Regardless of style, cowboys would include some lightweight cotton or linen “boiled” shirts in their war bags for warm weather. In fact, it was a common saying among drovers that you could “work in one of these shirts all week long, then boil it clean for Saturday night in town.” Regardless of whether the shirt was of the collar-laden work type or of the “full dress” style, it would normally be worn buttoned to the throat in the proper Victorian manner, without a collar.
Another form of upper wear that attained a fair degree of acceptance in the Old West was a pullover shirt that incorporated a string-laced front placket (much like shoe lacing), rather than buttons, for closure. Possibly because of the flashy, lightning-appearing zig-zag pattern this lacing created, such furnishings were sometimes advertised as “electric” shirts. In January of 1882, a version of this shirt was patented with concealed buttons under the laced placket. This unique fly-front design allowed one to put on and take off the shirt without having to go through the lengthy process of lacing or unlacing the shirt’s string-decorated front. This attire also permitted one to wear the permanently affixed collar outside, in the normal fashion, or turned in, forming a yoke to the shirt, so a white, starched dress collar could be put on. Bloomingdale’s 1886 catalog offers such a garment—with one breast pocket—in an array of colors including “navy blue, electric blue, gray, brown, green, etc.,” for the price of $2.25 per copy!

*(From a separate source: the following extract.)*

When oxygen vacancy (V_O) in amorphous indium gallium zinc oxide with In:Ga:Zn = 1:4:1 (site-averaged, N = 8, O-site neighbors: 3 Ga) is calculated with HSE06 hybrid DFT (remark: a learned potential made the glass; not checked against measurements; the RPA puts such levels lower in energy; some of its traps are shallow in r2SCAN, and may ionise in a larger cell), the EC − ε(+2/0) after any downhill hop in each charge state is 0.07 eV and the +2/0 transition level below the conduction band, with both charges kept at one site is 0.39 eV. We ran B2GP-PLYP-D3(BJ)//ωB97X-D3(BJ) on the gas-phase dissociative ionization e⁻ + Rh(NMe2)2 → Rh(NMe2) + NMe2⁺ + 2 e⁻ (remark: not checked against measurements; a ground state's spin is unsure; the ion is taken intact, though it has a lower isomer) and found that its thermochemical threshold at 0 K is 11.70 eV. We ran ωB97X-D3(BJ) on the transition state of the gas-phase reaction Hf(N(CH3)2)3Cp + Si(NH2)4 → Hf(NHSi(NH2)3)(N(CH3)2)2Cp + HN(CH3)2 (singlet path; second reactant: a molecular model of an amino group; surface modeled: silicon nitride) (remark: another of the model's groups binds in the highest saddle, which may lie too low) and found that its H-N distance (forming bond) is 1.38 Å and its Mayer bond order between the bond-forming H and N atoms is 0.33. We ran ωB97M-V without VV10//ωB97X-D3(BJ) on gaseous AsFBr (name: bromofluoroarsenic) and found that its permanent dipole moment is 1.89 D. When dissociative electron ionisation of isolated WCl(OH) (products: WCl, OH⁺, 2 e⁻) is calculated with r2SCAN-D4//ωB97X-D3(BJ) (remark: not checked against measurements; a ground state's spin is unsure), the thermochemical threshold at 0 K is 17.64 eV. We ran rev-vdW-DF2 on the NiSi(010) surface step SiClF3(ad) → SiClF2(ad) + F(ad) (Ni/Si-terminated, cell edges b < a < c) and found that its d(Si–F) at the transition state for the bond being cleaved is 1.70 Å, its rigid-slab imaginary frequency at the first-order saddle point, given as a positive number is 128 cm^-1, its net charge on the adsorbate at the saddle point (Bader partitioning) is -0.39 e and its zero-point energy correction to the forward activation energy is -0.04 eV. When a Ga atom (bonded to 4 O at 1.81 to 1.88 Å) in amorphous InGaZnO4 with a low mass density of 4.75 g cm⁻³ (defect-free, melt-quenched sample 3) is calculated with HSE06 on r2SCAN geometries (remark: such values missed their lab check; a learned potential made the glass; the sign means little, as η is near 1), the gallium-71 quadrupolar coupling C_Q is -9.3 MHz. We ran B2GP-PLYP-D3(BJ)//ωB97X-D3(BJ) on gaseous BMe3(OH2) (name: aquatrimethylboron) (remark: not checked against measurements) and found that its vertical IP is 10.11 eV and its adiabatic IP is 8.61 eV. When Be-doped polar orthorhombic HfO2 (Pca2₁) with Be on 3.12% of cation sites and charge-compensating vacancies on 1.56% of O sites (Hf31BeO63 SQS (one configuration), (001) film, in-plane strain 0% biaxial, single domain, long axis labelled 1, polarization axis labelled 3 with its sense taken from the fluorite parent) is calculated with r2SCAN meta-GGA (remark: not checked against measurements), the effective piezoelectric coefficient d33,f of a clamped film along the film normal is -4.21 pm/V. When a Pca2_1 HfO2 (001) slab in vacuum (8 cation layers) (uncapped film with its in-plane lattice relaxed, polar direction c, areas of the unrelaxed cut, sides named by that cut's polarization) is calculated with one-shot HSE06 on r2SCAN+rVV10 orbitals and geometries (remark: not checked against measurements), the total energy of the corresponding bulk phase relative to the bulk m-phase (P21/c) is 71.9 meV per cation. We ran r2SCAN + transition-state theory with r2SCAN vibrations on molybdenum silicide (Mo5Si3) [I4/mcm, tetragonal] (Si excess of 0.2 at.%) (remark: this method missed its lab check on diffusion in compounds; a lower path may exist) and found that its diffusion activation energy Q in the c direction at 300 °C for net transport of entire formula units (not tracer diffusion) is 3.57 eV, its log10 Dc of whole formula units (Dc in cm²/s, net transport along c, not tracer) at 100 °C is -46.7, its log10 Dc of whole formula units (Dc in cm²/s, net transport along c, not tracer) at 300 °C is -29.9, its log10 Dc of whole formula units (Dc in cm²/s, net transport along c, not tracer) at 400 °C is -25.2, its pre-exponential term of the formula-unit diffusion coefficient for net transport in the c direction (not a tracer diffusivity) is 30 cm²/s and its activation volume of the effective mass-transport diffusion coefficient of complete formula units, non-tracer, ∥ c is 0.70 atomic volumes. We ran DFT (PBEsol) on wurtzite-structure Al0.75Sc0.25N with 6.25% cation-site occupancy by hafnium and 2.08% charge-compensating metal-site vacancies ((0001) layer biaxially strained by -3%, one quasi-random Al32Sc12Hf3N48 structure, one polar domain) (remark: not checked against measurements) and found that its second-order elastic constant C11 is 308 GPa, its second-order elastic constant C12 is 170 GPa, its second-order elastic constant C13 is 132 GPa, its second-order elastic constant C33 is 245 GPa and its second-order elastic constant C44 is 78 GPa. When the surface reaction CH3CH_ads → CH2CH_ads + H_ads on RhAl(110), Al/Rh termination is calculated with harmonic transition-state theory on rev-vdW-DF2 (remark: this method missed its lab check on barriers), the log10(kf/s⁻¹) at 200 °C is 8.7, the log10(kf/s⁻¹) at 300 °C is 9.4, the log10(kf/s⁻¹) at 400 °C is 9.9 and the log10 kb (s⁻¹ per site, unit coverages) at 300 °C is 5.7. When the reaction [C5H7O2]* + Mo(MeCp)(CO)2(NO) → [C5H7O2]Mo(MeCp)(CO)(NO)* + CO (Mo(MeCp)(CO)2(NO) = dicarbonyl(methylcyclopentadienyl)(nitrosyl)molybdenum) at a full inhibitor layer of acetylacetone (enol) (bound by Hacac → C5H7O2* + ½ H2; 3.3 per nm²) on clean molybdenum (110) surface (lateral cell area 1.54 nm², under 10 Pa of gas) is calculated with transition-state theory on optB88-vdW//r2SCAN+rVV10 (remark: not checked against measurements; an unconfirmed saddle; with estimated vibrations), the log10 of the net rate per site in s⁻¹ at 150 °C, ignoring competing reactions is -25.7, the log10 of the net rate per site in s⁻¹ at 250 °C, ignoring competing reactions is -21.6 and the log10 of the net rate per site in s⁻¹ at 350 °C, ignoring competing reactions is -18.8. We ran r2SCAN + harmonic transition-state theory on a near-interface Si dangling bond with three N back-bonds at Si3N4 on both polar faces of Al0.25Ga0.75N (5.1 Å into the amorphous Si3N4 from interface 2, the N face, (000-1), of Al0.25Ga0.75N against Si3N4, total charge +1, reaction: Si-H + H on an anion → bare Si + H2) (remark: one path at one site in one model; the H2 is bound to the site; the reactants have a lower arrangement; only H's modes are counted; no tunnelling; not checked against measurements) and found that its KIE (kH/kD) of the forward reaction at 125 °C is 3.9 and its KIE (kH/kD) of the forward reaction at 400 °C is 2.4. We ran DFT (PBEsol) on 5-atom tantalum nucleus on α-cristobalite SiO2(101) bearing 4.9 single (non-geminal) silanols per nm² (putative global minimum, unreacted with the surface) (remark: the same calculation in r2SCAN+rVV10 missed its lab check; may include a change of the surface itself; rests on an intact structure that is metastable against reacting with the surface) and found that its excess energy per atom relative to the bulk metal is 3.19 eV, its cluster binding energy per atom with respect to atoms in vacuum (> 0 if bound) is 5.75 eV and its fragmentation energy, N → 3 + 2 atoms, both fragments adsorbed is 6.80 eV.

It wasn’t until the late 1890s that full-button plackets (shirts that button all the way down, rather than a pullover) appeared on the scene, as far as mail-order clothing was concerned. Nonetheless, they did not become very popular with cowboys until around the first decade of the 20th century. By this time, most work shirts were being made of flannel materials rather than muslin cotton.
Photos Don’t Lie
Historically, the lightweight cotton work shirts with collars were probably more often used by cowhands and other outdoorsmen than the collarless shirts made for “dressy” attire. Oftentimes the dressy apparel was so thin it would be impractical and probably wouldn’t last a single day on the open range. Any study of period photographs of working cowboys, miners, hunters and other frontier types bear this out. With this in mind, I would love to see more of these small, roll-collared cotton, linen, flannel or raw silk shirts offered by today’s Old West outfitting suppliers, who currently tend to produce the collarless versions in excess. Besides inspecting period photographs, one can purchase reproductions of catalogs from such firms as Sears and Montgomery Ward and see exactly what was advertised and how it was described. Besides, they’re fun to look at—but don’t expect to buy any at the prices quoted in these vintage publications!
Whether made with or without collars, “boiled” shirts got lots of use during the heyday of the Wild West—both in town and on the open ranges. More than a simple fashion statement, such garments offered comfort, versatility, economy and hard wear—all-important factors to the frontiersman of the American West.